I remember watching the Mummy, the movie with Brenden Fraser and Rachel Weisz, was probably the first time in my life that I was exposed to Egypt. The movie was my favorite thing, and I watched it an unholy number of times. I sat transfixed by the magic and majesty; mummies, ancient curses, Gods, the books of life and death. Now, after reading the Hassan’s article “Egypt in the Memory of the World,” I have started to think critically about the positive and negative affects of egypotmemes in popular culture.

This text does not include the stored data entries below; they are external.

Calculated properties

compound; symmetry; theory; reflectance (450 nm) [%]; reflectance (550 nm) [%]; reflectance (633 nm) [%]; reflectance (650 nm) [%]
Pt12InSn3; P4/mmm, tetragonal; r2SCAN meta-GGA; 60; 65; 63; 63
YNi6Zn6; Immm, orthorhombic; r2SCAN meta-GGA; 53; 62; 66; 66
Y2Ni3Al9; Cmcm, orthorhombic; r2SCAN meta-GGA; 56; 58; 57; 56
Ni5RuGa6; Cmmm; r2SCAN meta-GGA; 42; 44; 50; 50
YNi2In2; P4/nmm, tetragonal; r2SCAN meta-GGA; 44; 49; 60; 61
TiW; P2_1/m, monoclinic; r2SCAN meta-GGA; 50; 51; 52; 53
Sc6Pd5Ge; Immm, orthorhombic; r2SCAN meta-GGA; 27; 36; 52; 55
SrPtZnGa; R3m, rhombohedral; r2SCAN meta-GGA; 46; 66; 69; 69
La4Mg3Co; P4/mmm, tetragonal; r2SCAN meta-GGA; 57; 56; 58; 58
MgIr6P4; P-6m2, hexagonal; r2SCAN meta-GGA; 45; 48; 42; 41
Ca2SbS; R-3m; r2SCAN+rVV10; 16; 31; 53; 54
V2WOs; Fm-3m, cubic; r2SCAN meta-GGA; 58; 59; 57; 57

On one hand, popular culture representations of Ancient Egypt are extremely untrue and focus on fantastical pieces of “history.” Flipping through the history channel, I remember once coming to a program about ancient aliens and a man was arguing how the pyramids were actually built by aliens. He argued that ancient cultures did not have the technological capabilities of building the pyramids, so therefore it must have been extra terrestrial beings who the Egyptians would later translate into the Gods. From a historical standpoint these stories are ridiculous. Popular culture and representations are driven by the need for entertainment…often in place of the larger truth. The materials we learned in class about the importance of the Nile river and the flood patterns are rarely, if ever, a center of popular culture, despite it’s importance. Instead programs about mummies, curses, the plagues of Egypt, and controversial figures like Cleopatra are the center of attention. In the end, that is what sells. Of course, the consequence of this select information is that Egypt is dramatized and often misunderstood.

Despite all of this, egyptomemes have a positive impact in that they increase people’s interest in discovering more about Egyptian history. Without the popular culture representations of mummies and treasure, Egypt may not have as many people interested in uncovering the truth.

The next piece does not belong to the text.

{"formula": "LiBeAs", "sg": "P63mc", "case": "neutral Be vacancy, 72-atom cell", "xc": "HSE06 hybrid DFT", "calculated widest gap near the Fermi level [eV]": 1.812, "calculated gap between filled and empty levels [eV]": 0.000}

2 thoughts on “Of Mummies and Memes

  1. I think halllau9 brings up an interesting (and debatable) point – that egyptomemes in popular culture increase the population’s desire to learn more about ancient Egypt. The Otherness and exotic way that pharaonic Egypt are portrayed increase their “magic” and “mystique” rather than in a way that promotes cross-cultural interest and understanding.

    On the other hand, it’s clear that popular writings from Classical times on influenced Europe’s interest in Egypt. On the other other hand, this interest led to the widespread looting of antiquities and treasures from ancient Egyptian monuments, temples and tombs. But if Europeans hadn’t found the Rosetta stone, would modern Egyptians have been interested enough in their own history to describe and excavate the thousands of sites that Europeans have looked at?
    It’s a debate without a clear answer, with more questions than answers. I’m still debating with myself, too!

  2. I have to admit that I also have a deep and abiding love for The Mummy as one of my favorite childhood movies. I tend to see the positives of the Hollywood portrayals more than the negatives. I think scholars have the responsibility to study Ancient Egypt accurately and with as little bias as possible. However, I think that is an awfully high standard to have for the general public.

    To me, it is the job of academia to weed out biases and seek the truth when it comes to the past and how people lived their lives. That is not the job of someone who isn’t trained to look for these things. A high level of integrity is necessary for an archaeologist or an Egyptologist to change the landscape of academia, and that is how it should be. That level of precision shouldn’t be asked of a family having a movie night in their pajamas. Everyone has their own expertise, and Egypt isn’t going to be that expertise for most people; everyone has an area of ignorance.

    I see it as a positive thing that the mysteries of Ancient Egypt spark people’s imagination today, so many years later, and serve as creative inspiration. Also, these mainstream interpretations of Ancient Egypt are firmly lodged in our culture today for better or for worse. Our classic corps of Halloween monsters includes werewolves, vampires, and mummies.